> **Task details**
According to the email exchange about crosstool-NG options, what gain did using -pipe bring on the Dual AMD64 machine with 1GiB RAM at the time of testing?

> **Document excerpt**
☆ ☆ ☆ ☆ ☆
See, when that kind of question comes up, I go the other way. :)

(I've had many evenings devoted to "This is too complicated, how can it be 
simplified?  Can I automate something away, or avoid needing it entirely, or 
group things and have something generic pop out, or...?"  You've seen the 
kind of projects this attracts me to...)

> >   [*] Use -pipe (NEW)
> > Why would you ever bother the user with this?  It's a gcc implementation
> > detail, and these days with a modern 2.6 kernel dentry and page caches
> > you probably can't even tell the difference in benchmarks because the
> > data never actually hits the disk anyway.
> > Have you actually benchmarked the difference?
>
> 10% gain on my machine (Dual AMD64, 1GiB RAM) at the time of testing.
> Much less now I have a Quad-core with 4GiB RAM.

Cool.  (And possibly a good thing to put in the help text.)

So what's the downside of just having it on all the time?

> >   [ ] Use 'ash' as CONFIG_SHELL (NEW)
> > A) I haven't got /bin/ash installed.  Presumablly you need to install it
> > since the help says it's calling it from an absolute path?
>
> crosstool-NG does not build and install it. If the user wants that,
> he/she's responsible for installing it, yes. Maybe I should build my own...
>
> > B) If your scripts are so slow that you need a faster shell to run them,
> > possibly the problem is with the scripts rather than with the shell?
>
> My scripts are not so slow. ./configure scripts and Makefiles are.
> Again, using dash, the build went 10%/15% faster on my quad-core.

Configure is enormously slow, yes.  Is there a downside to autodetecting 
that /bin/ash or /bin/dash is installed and using it if it is?

Also, why is this a yes/no instead of letting them enter a path to 
CONFIG_SHELL (so they can use /bin/dash or /bin/ash if they want)?

> > I admit that one of the potential weaknesses of my current system is that
> > it calls #!/bin/bash instead of #!/bin/sh.  I agonized over that one a
> > bit.  But I stayed with bash because A) dash is seriously broken, B) bash
> > has been the default shell of Linux since before the 0.0.1 release.
>
> I do explicitly call bash as well, because I use bashisms in my scripts.
> ./configure and Makefiles should be POSIX compliant. I am not.
>
> >   Maximum log level to see: (INFO)  --->
> > I don't have a decent idea of what you get with each of these.  (Yes,
> > I've read the help.)
>
> OK, that may require a litle bit more explanations in the help.
> I don't care about the components build log. I just want to know whether
> the build was successful, or failed. In crosstool-NG the messages are
> sorted in order of importance:
> ERROR   : crosstool-NG detected an error: failed download/extract/patch/...
>           incorrect settings, internal error... ERRORs are fatal
> WARNING : non-fatal condition that crosstool-NG knows how to work around,
>           but if you better give it correct input, rather than letting it
>           guess.

Typo, "but it's better if you give it".  (If you're going to use that as new 
help text...)

> INFO    : informs the user of the overall process going on. Very terse.
☆ ☆ ☆ ☆ ☆
> **Available data**

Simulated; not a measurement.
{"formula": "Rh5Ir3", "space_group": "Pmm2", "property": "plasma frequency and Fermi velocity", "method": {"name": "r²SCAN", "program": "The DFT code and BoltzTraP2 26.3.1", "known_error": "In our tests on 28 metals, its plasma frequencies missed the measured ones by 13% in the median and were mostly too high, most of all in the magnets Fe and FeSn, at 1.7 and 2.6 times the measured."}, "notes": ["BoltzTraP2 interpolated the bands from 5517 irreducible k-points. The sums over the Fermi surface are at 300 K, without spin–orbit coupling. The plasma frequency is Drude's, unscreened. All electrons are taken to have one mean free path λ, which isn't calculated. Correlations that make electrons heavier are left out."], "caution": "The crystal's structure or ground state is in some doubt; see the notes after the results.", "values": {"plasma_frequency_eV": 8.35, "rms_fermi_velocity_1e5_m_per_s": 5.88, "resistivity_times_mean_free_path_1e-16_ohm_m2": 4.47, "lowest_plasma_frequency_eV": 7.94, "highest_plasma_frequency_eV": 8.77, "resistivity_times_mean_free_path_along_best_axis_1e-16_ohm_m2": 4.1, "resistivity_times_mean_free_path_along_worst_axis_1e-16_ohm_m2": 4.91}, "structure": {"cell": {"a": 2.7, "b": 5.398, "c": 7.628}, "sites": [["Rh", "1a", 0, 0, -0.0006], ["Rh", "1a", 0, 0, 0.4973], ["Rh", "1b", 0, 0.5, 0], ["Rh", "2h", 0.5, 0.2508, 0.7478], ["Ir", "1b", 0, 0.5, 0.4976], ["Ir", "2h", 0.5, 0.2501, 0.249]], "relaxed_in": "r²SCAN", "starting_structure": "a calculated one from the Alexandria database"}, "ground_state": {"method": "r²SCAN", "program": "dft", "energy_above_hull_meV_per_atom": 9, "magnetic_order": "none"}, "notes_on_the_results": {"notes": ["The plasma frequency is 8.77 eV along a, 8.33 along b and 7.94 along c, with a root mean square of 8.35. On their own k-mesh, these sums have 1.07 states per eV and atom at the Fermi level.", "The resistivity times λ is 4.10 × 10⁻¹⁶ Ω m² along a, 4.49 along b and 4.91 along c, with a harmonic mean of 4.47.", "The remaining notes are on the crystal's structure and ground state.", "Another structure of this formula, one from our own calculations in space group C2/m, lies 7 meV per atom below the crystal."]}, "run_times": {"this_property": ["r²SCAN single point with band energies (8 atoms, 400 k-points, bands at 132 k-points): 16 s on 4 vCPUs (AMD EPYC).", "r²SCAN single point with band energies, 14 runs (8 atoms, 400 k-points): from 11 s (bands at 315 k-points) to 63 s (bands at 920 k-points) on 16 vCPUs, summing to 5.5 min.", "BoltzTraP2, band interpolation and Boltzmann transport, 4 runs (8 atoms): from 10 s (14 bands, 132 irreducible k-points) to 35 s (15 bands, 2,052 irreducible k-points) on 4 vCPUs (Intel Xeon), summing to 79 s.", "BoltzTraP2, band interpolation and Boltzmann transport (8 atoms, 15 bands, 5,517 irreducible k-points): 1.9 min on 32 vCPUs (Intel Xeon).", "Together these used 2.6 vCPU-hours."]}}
☆ ☆ ☆ ☆ ☆
> **Final answer**
10%